A friend of mine once voiced his objection to our Social Security System. “I’m more than happy to give to someone in need; I just hate that our government mandates it and takes it right out of my paycheck!” Sometimes that’s how we can feel if someone mandates even something that’s supposed to be beneficial and helpful. Think about your church for a moment. What if they began mandating offerings? How would you feel? You probably wouldn’t like that.

In Romans 12:1, Paul tells us to offer. He uses the Greek word paristēmi, which means to present or offer. The connotation is that it is a gift, rather than something you are doing out of obligation. Scripture is clear that God wants us to obey out of gratitude rather than obligation. The Law was meant to be a gift not merely a requirement. When we start seeing obedience as requirements, we start acting like children and asking, “How far can I go before being disobedient?” That’s human nature. Being in education, it never fails that when I assign a project, there’s always at least one student that asks, “what’s the least I can do to get an ‘A?’” Something about the word obligated makes us want to rebel, or at the very least, we feel threatened. Aren’t we more at ease when we hear a salesperson say, “You are under no obligation?”

The Holy Spirit is teaching us in Romans 12:1 the importance of offering ourselves. Are we required or obligated? I suppose in some sense we are. But we’re being asked to offer, to do it out of our own volition, not out of a sense of obligation. This is why Paul says, “In light of God’s mercy.” He is explaining that we ought to be so moved by what God has done for us, that we would be willing to give up anything to follow Jesus.

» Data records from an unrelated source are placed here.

Calculated properties

transition-state theory on HSE06-D3(BJ)//r2SCAN+rVV10 predicts that the reaction O-H* + Hf(MeCp)2Me2 → O-Hf(MeCp)2Me* + CH4 (Hf(MeCp)2Me2 = dimethylbis(methylcyclopentadienyl)hafnium) at a full inhibitor layer of (dimethylamino)trimethylsilane (bound by SiMe3(NMe2) + H* → SiC3H9* + C2H7N; 2.8 per nm²), less one molecule per cell, on amorphous SiO2 with 4.1 OH per 100 Å² of surface (cell footprint 1.45 nm², gas pressure set to 10 Pa) (remark: not checked against measurements; one patch of a glass that a learned potential made; the slab has a lower form; with estimated vibrations) has an Arrhenius activation energy referenced to the adsorbed state at 250 °C of 1.22 eV, a log10(k/s⁻¹) from the adsorbed state at 250 °C of 0.5, a log10 of the back-reaction rate constant in s⁻¹ at 250 °C of -5.7 and a log10 of the reaction probability per impingement at T = 250 °C of -9.8. transition-state theory on optB88-vdW//r2SCAN+rVV10 predicts that the reaction [C6H4N3]* + HfCl4 → Cl* + [C6H4N3]HfCl3 at a full inhibitor layer of benzotriazole (bound by benzotriazole + NH2* → C6H4N3* + NH3; 3.4 per nm²) on amorphous Si3N4, surface groups: 4.3 NH2/nm² + 4.3 NH/nm² (cell footprint 1.16 nm², gas pressure set to 10 Pa) (remark: not checked against measurements; its edge-sharing tetrahedra may be unusually reactive; one patch of a glass that a learned potential made; the slab has a lower form; with estimated vibrations) has an Arrhenius activation energy referenced to the adsorbed state at 250 °C of 1.82 eV, a log10(k/s⁻¹) from the adsorbed state at 250 °C of -6.8, a log10 of the back-reaction rate constant in s⁻¹ at 250 °C of -1.3 and a log10 of the reaction probability per impingement at T = 250 °C of -17.1. transition-state theory on rev-vdW-DF2//r2SCAN+rVV10 gives the reaction Ru(tmm)(CO)3 → C7H5O3Ru* + H* (by C-H scission; Ru(tmm)(CO)3 = tricarbonyl(trimethylenemethane)ruthenium) at a full inhibitor layer of trimethoxy(propyl)silane (bound by Si(nPr)(OMe)3 → SiC6H15O3* + ½ H2; 1.9 per nm²) on bare Ru(0001) slab (cell footprint 1.57 nm², gas pressure set to 10 Pa) (remark: not checked against measurements; an unconfirmed saddle; the inhibitors move aside, over an unknown barrier; with estimated vibrations) an Arrhenius activation energy referenced to the adsorbed state at 250 °C of 0.70 eV, a log10(k/s⁻¹) from the adsorbed state at 250 °C of 5.7, a log10 of the back-reaction rate constant in s⁻¹ at 250 °C of 7.2 and a log10 of the reaction probability per impingement at T = 250 °C of -8.9. transition-state theory on r2SCAN+rVV10 gives the reaction HfCl4 → HfCl3* + Cl* at a full inhibitor layer of benzenethiol (bound by PhSH → C6H5* + S* + ½ H2; 2.0 per nm²) on bare W(110) slab (cell footprint 1.48 nm², gas pressure set to 10 Pa) (remark: not checked against measurements; with estimated vibrations) an Arrhenius activation energy referenced to the adsorbed state at 250 °C of 0.18 eV, a log₁₀ of the Arrhenius prefactor for the surface reaction starting from the adsorbed state, in s⁻¹, at 250 °C of 13.1, a log10(k/s⁻¹) from the adsorbed state at 250 °C of 11.3, a log10 of the back-reaction rate constant in s⁻¹ at 250 °C of 11.5 and a log10 of the forward rate per site in s⁻¹ at 250 °C, ignoring the reverse reaction of 4.1. transition-state theory on rev-vdW-DF2//r2SCAN+rVV10 gives the reaction SiMe3(NMe2) → C5H14NSi* + H* (by C-H scission, on the surface's metal atoms; SiMe3(NMe2) = (dimethylamino)trimethylsilane) on clean TiN (100) facet (cell footprint 1.16 nm², gas pressure set to 10 Pa) (remark: this method missed its lab check on sticking probabilities) an Arrhenius activation energy referenced to the adsorbed state at 250 °C of 1.40 eV, a log10(k/s⁻¹) from the adsorbed state at 250 °C of -1.2, a log10 of the back-reaction rate constant in s⁻¹ at 250 °C of 2.6 and a log10 of the reaction probability per impingement at T = 250 °C of -12.1. transition-state theory on ωB97M-V//r2SCAN+rVV10 gives the reaction O-H* + Hf(NMe2)4 → O-Hf(NMe2)3* + HNMe2 (Hf(NMe2)4 = tetrakis(dimethylamido)hafnium) at a full inhibitor layer of pyrrole (bound by pyrrole + OH* → C4H4N* + H2O; 3.3 per nm²) on amorphous HfO2 with 6.7 OH per 100 Å² of surface (cell footprint 1.19 nm², gas pressure set to 10 Pa) (remark: not checked against measurements; an unconfirmed saddle; one patch of a glass that a learned potential made; with estimated vibrations) an Arrhenius activation energy referenced to the adsorbed state at 250 °C of 0.74 eV, a log10(k/s⁻¹) from the adsorbed state at 250 °C of 0.6, a log10 of the back-reaction rate constant in s⁻¹ at 250 °C of 10.0 and a log10 of the reaction probability per impingement at T = 250 °C of -8.7. transition-state theory on r2SCAN+rVV10 predicts that the reaction Mo(NtBu)2(NMe2)2 → Mo(NtBu)2(NMe2)* + NMe2* (Mo(NtBu)2(NMe2)2 = bis(tert-butylimido)bis(dimethylamido)molybdenum) at a full inhibitor layer of 3-hexyne (bound by hexyne → C6H9* + ½ H2; 3.3 per nm²) on bare Mo(110) slab (cell footprint 1.54 nm², gas pressure set to 10 Pa) (remark: not checked against measurements; from a constrained structure, not a true saddle; with estimated vibrations) has an Arrhenius activation energy referenced to the adsorbed state at 250 °C of 3.79 eV, a log₁₀ of the Arrhenius prefactor for the surface reaction starting from the adsorbed state, in s⁻¹, at 250 °C of 8.5, a log10(k/s⁻¹) from the adsorbed state at 250 °C of -28.0 and a log10 of the reaction probability per impingement at T = 250 °C of -41.1. transition-state theory on HSE06-D3(BJ)//r2SCAN+rVV10 predicts that the reaction O-H* + Mo(NMe2)4 → O-Mo(NMe2)3* + HNMe2 (Mo(NMe2)4 = tetrakis(dimethylamido)molybdenum) at a full inhibitor layer of bis(dimethylamino)dimethylsilane (bound by SiMe2(NMe2)2 + H* → SiC4H12N* + C2H7N; 1.8 per nm²) on amorphous Al2O3 with 7.2 OH per nm² (1.11 nm² cell, gas at 10 Pa) (remark: not checked against measurements; from a constrained structure, not a true saddle; one patch of a glass that a learned potential made; the slab has a lower form; with estimated vibrations) has an Arrhenius activation energy referenced to the adsorbed state at 250 °C of 0.95 eV, a log10(k/s⁻¹) from the adsorbed state at 250 °C of 0.2 and a log10 of the reaction probability per impingement at T = 250 °C of -13.0.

DFT results

compound	space group	functional	result
tetragonal Au₂AgGe	P4/mmm, #123	DFT-r2SCAN	Au 5d electron count per atom (filled states) 9.7; E_F-referenced center of mass of the occupied Au 5d partial DOS -4.53 eV; Ag 4d electron count per atom (filled states) 9.8; E_F-referenced center of mass of the occupied Ag 4d partial DOS -4.73 eV; Ge 4s electron count per atom (filled states) 1.8; E_F-referenced center of mass of the occupied Ge 4s partial DOS -7.92 eV
cubic Sr₂AlVO₆	Fm3̄m, #225	DFT-r2SCAN	Al 3p electron count per atom (filled states) 0.6; centre of gravity of the occupied Al 3p states with respect to the top of the valence band -4.29 eV; V 3d electron count per atom (filled states) 2.9; centre of gravity of the occupied V 3d states with respect to the top of the valence band -4.02 eV; O 2p electron count per atom (filled states) 5.1; centre of gravity of the occupied O 2p states with respect to the top of the valence band -2.53 eV
orthorhombic La₃NiSi₂	Pnma, #62	DFT-r2SCAN	La 5d electron count per atom (filled states) 2.1; E_F-referenced center of mass of the occupied La 5d partial DOS -1.98 eV; La 4f electron count per atom (filled states) 0.2; E_F-referenced center of mass of the occupied La 4f partial DOS -1.38 eV; Ni 3d electron count per atom (filled states) 8.8; E_F-referenced center of mass of the occupied Ni 3d partial DOS -1.96 eV
SrUBr6	C2/c	r2SCAN+rVV10	U 6d electron count per atom (filled states) 2.2; U 5f electron count per atom (filled states) 2.8; centre of gravity of the occupied U 5f states with respect to the top of the valence band -0.72 eV; Br 4p electron count per atom (filled states) 5.4; centre of gravity of the occupied Br 4p states with respect to the top of the valence band -2.41 eV
orthorhombic CsCeBr₄	Cmcm, #63	r2SCAN+U	Cs 5p electron count per atom (filled states) 6.0; centre of gravity of the occupied Cs 5p states with respect to the top of the valence band -7.53 eV; Ce 5d electron count per atom (filled states) 1.6; Ce 4f electron count per atom (filled states) 1.2; centre of gravity of the occupied Ce 4f states with respect to the top of the valence band -0.14 eV; Br 4p electron count per atom (filled states) 5.5
trigonal Rb₃Bi(PO₄)₂	P3̄m1, #164	DFT-r2SCAN	P 3p electron count per atom (filled states) 1.1; centre of gravity of the occupied P 3p states with respect to the top of the valence band -4.69 eV; O 2p electron count per atom (filled states) 5.1; centre of gravity of the occupied O 2p states with respect to the top of the valence band -2.53 eV
monoclinic Ba₃AgO	C2/m, #12	r2SCAN+rVV10	Ba 5p electron count per atom (filled states) 5.9; E_F-referenced center of mass of the occupied Ba 5p partial DOS -14.28 eV; Ag 4d electron count per atom (filled states) 9.9; E_F-referenced center of mass of the occupied Ag 4d partial DOS -4.77 eV; O 2p electron count per atom (filled states) 5.3; E_F-referenced center of mass of the occupied O 2p partial DOS -3.97 eV
monoclinic Ac₂MgZrO₆	P2₁/c, #14	DFT-r2SCAN	O 2p electron count per atom (filled states) 4.9; centre of gravity of the occupied O 2p states with respect to the top of the valence band -1.49 eV
monoclinic V₄W₂C₃As₃	C2/c, #15	DFT-r2SCAN	As 4s electron count per atom (filled states) 1.6; E_F-referenced center of mass of the occupied As 4s partial DOS -12.23 eV; As 4p electron count per atom (filled states) 3.6; E_F-referenced center of mass of the occupied As 4p partial DOS -4.51 eV
rhombohedral Sc₂Ag₂Zn₁₅	R3̄m, #166	DFT-r2SCAN	Sc 3d electron count per atom (filled states) 2.3; E_F-referenced center of mass of the occupied Sc 3d partial DOS -1.56 eV; Ag 4d electron count per atom (filled states) 9.9; E_F-referenced center of mass of the occupied Ag 4d partial DOS -5.35 eV; Zn 3d electron count per atom (filled states) 10; E_F-referenced center of mass of the occupied Zn 3d partial DOS -7.82 eV
hexagonal TbPdSb	P6₃/mmc, #194	DFT-r2SCAN	Tb 5d electron count per atom (filled states) 2.0; E_F-referenced center of mass of the occupied Tb 5d partial DOS -3.09 eV; Pd 4d electron count per atom (filled states) 9.4; E_F-referenced center of mass of the occupied Pd 4d partial DOS -3.65 eV; Sb 5s electron count per atom (filled states) 1.5; E_F-referenced center of mass of the occupied Sb 5s partial DOS -10.51 eV
monoclinic SrCuAl	C2/m, #12	DFT-r2SCAN	Cu 3d electron count per atom (filled states) 9.8; E_F-referenced center of mass of the occupied Cu 3d partial DOS -3.37 eV; Al 3p electron count per atom (filled states) 2.9; E_F-referenced center of mass of the occupied Al 3p partial DOS -1.81 eV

Aniline adsorbed on alpha-cristobalite SiO2(101) with 4.9 surface hydroxyls per nm² present as single silanols (10 Pa gas pressure, 1.63 nm² cell) was studied in transition-state theory on ωB97M-V//r2SCAN+rVV10 (remark: not checked against measurements), where its log10 of the equilibrium fractional coverage of the molecular (non-dissociated) precursor state at 250 °C, ignoring its reactions equals -5.8.

Within transition-state theory on rev-vdW-DF2//r2SCAN+rVV10, acetylacetone (enol) adsorbed on amorphous Si3N4, surface groups: 4.3 NH2/nm² + 4.3 NH/nm² (10 Pa gas pressure, 1.16 nm² cell) (remark: not checked against measurements; one patch of a glass that a learned potential made; the slab has a lower form) is found to have a log10 of the equilibrium fractional coverage of the molecular (non-dissociated) precursor state at 250 °C, ignoring its reactions of -7.7.

Within transition-state theory on optB88-vdW//r2SCAN+rVV10, H2 adsorbed on a full inhibitor layer of methanesulfonic acid (bound by MeSO3H + OH* → CH3SO3* + H2O; 3.6 per nm²) on a-Al2O3 slab with 7.2 surface OH per nm² (10 Pa gas pressure, 1.11 nm² cell) (remark: r2SCAN+rVV10 missed its lab check on layers' densities and losses; one patch of a glass that a learned potential made; the reference surface relaxed to a lower form; the slab has a lower form) is found to have a log10 of the equilibrium fractional coverage of the molecular (non-dissociated) precursor state at 250 °C, ignoring its reactions of -7.5.

Within transition-state theory on rev-vdW-DF2//r2SCAN+rVV10, TiCl4 adsorbed on clean Mo(110) (10 Pa gas pressure, 1.12 nm² cell) (remark: this method missed its lab check on desorption; the adsorbed molecule has a nearly broken bond) is found to have a log10 of the equilibrium fractional coverage of the molecular (non-dissociated) precursor state at 250 °C, ignoring its reactions of 0.0.

HfCl4 adsorbed on a full inhibitor layer of benzotriazole (bound by benzotriazole → C6H5N3*; 2.0 per nm²) on clean W(110) (10 Pa gas pressure, 1.48 nm² cell) was studied in transition-state theory on r2SCAN+rVV10 (remark: not checked against measurements; with estimated vibrations), where its log10 of the equilibrium fractional coverage of the molecular (non-dissociated) precursor state at 250 °C, ignoring its reactions equals -1.1.

(cyclopentadienyl)tris(dimethylamido)hafnium adsorbed on a full inhibitor layer of acetylacetone (enol) (bound by Hacac → C5H7O2* + ½ H2; 2.5 per nm²), less one molecule per cell, on bare Ru(0001) (1.57 nm² cell, gas at 10 Pa) was studied in transition-state theory on rev-vdW-DF2//r2SCAN+rVV10 (remark: not checked against measurements; with estimated vibrations), where its log10 of the equilibrium fractional coverage of the molecular (non-dissociated) precursor state at 250 °C, ignoring its reactions equals -7.1.

Within transition-state theory on r2SCAN+rVV10, dimethylbis(methylcyclopentadienyl)hafnium adsorbed on a full inhibitor layer of butanethiol (bound by BuSH + OH* → C4H9S* + H2O; 3.3 per nm²), less one molecule per cell, on a-HfO2 slab with 6.7 surface OH per nm² (10 Pa gas pressure, 1.19 nm² cell) (remark: not checked against measurements; one patch of a glass that a learned potential made; with estimated vibrations) is found to have a log10 of the equilibrium fractional coverage of the molecular (non-dissociated) precursor state at 250 °C, ignoring its reactions of -7.0.

Bis(ethylcyclopentadienyl)ruthenium adsorbed on a full inhibitor layer of butylphosphonic acid (bound by BuPO3H2 + OH* → PC4H10O3* + H2O; 4.5 per nm²), less one molecule per cell, on hydroxylated (-111) surface of monoclinic ZrO2, with 4.5 bridging OH groups per nm² (10 Pa gas pressure, 1.33 nm² cell) was studied in transition-state theory on ωB97M-V//r2SCAN+rVV10 (remark: not checked against measurements; the reference layer relaxed to a lower form; with estimated vibrations), where its log10 of the equilibrium fractional coverage of the molecular (non-dissociated) precursor state at 250 °C, ignoring its reactions equals -4.4.

Within transition-state theory on r2SCAN+rVV10, bis(ethylcyclopentadienyl)ruthenium adsorbed on a full inhibitor layer of trimethoxy(propyl)silane (bound by Si(nPr)(OMe)3 + H* → SiC5H13O2* + CH4O; 1.8 per nm²) on TiN(111) + 1 ML O (next-layer N sites) + 1/3 ML H (on O) (10 Pa gas pressure, 1.62 nm² cell) (remark: not checked against measurements; with estimated vibrations) is found to have a log10 of the equilibrium fractional coverage of the molecular (non-dissociated) precursor state at 250 °C, ignoring its reactions of -7.1.

HfCl4 adsorbed on a full inhibitor layer of acetylacetone (enol) (bound by Hacac + OH* → C5H7O2* + H2O; 3.1 per nm²), less one molecule per cell, on a-Ta2O5 slab with 4.7 surface OH per nm² (10 Pa gas pressure, 1.27 nm² cell) was studied in transition-state theory on optB88-vdW//r2SCAN+rVV10 (remark: not checked against measurements; one patch of a glass that a learned potential made; the slab has a lower form; with estimated vibrations), where its log10 of the equilibrium fractional coverage of the molecular (non-dissociated) precursor state at 250 °C, ignoring its reactions equals 0.0.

In Scripture, the Temple offering was distinguished between two different words – tithes and offerings. Tithes were the required 10%, but an offering was above and beyond that amount. In one sense, Paul is urging us to forget about the requirement, to pretend that there is no requirement, and instead, give everything as an offering. You may have some sort of sense of what God is asking you to do, but today I want to challenge you to not think that way. I want you to think of how you can bless the Lord with an offering – a voluntary expression of worship. How can you offer yourself to the Lord? Beginning to think of yourself as a gift you offer instead of an obligation you fulfill is an important step to becoming a living sacrifice.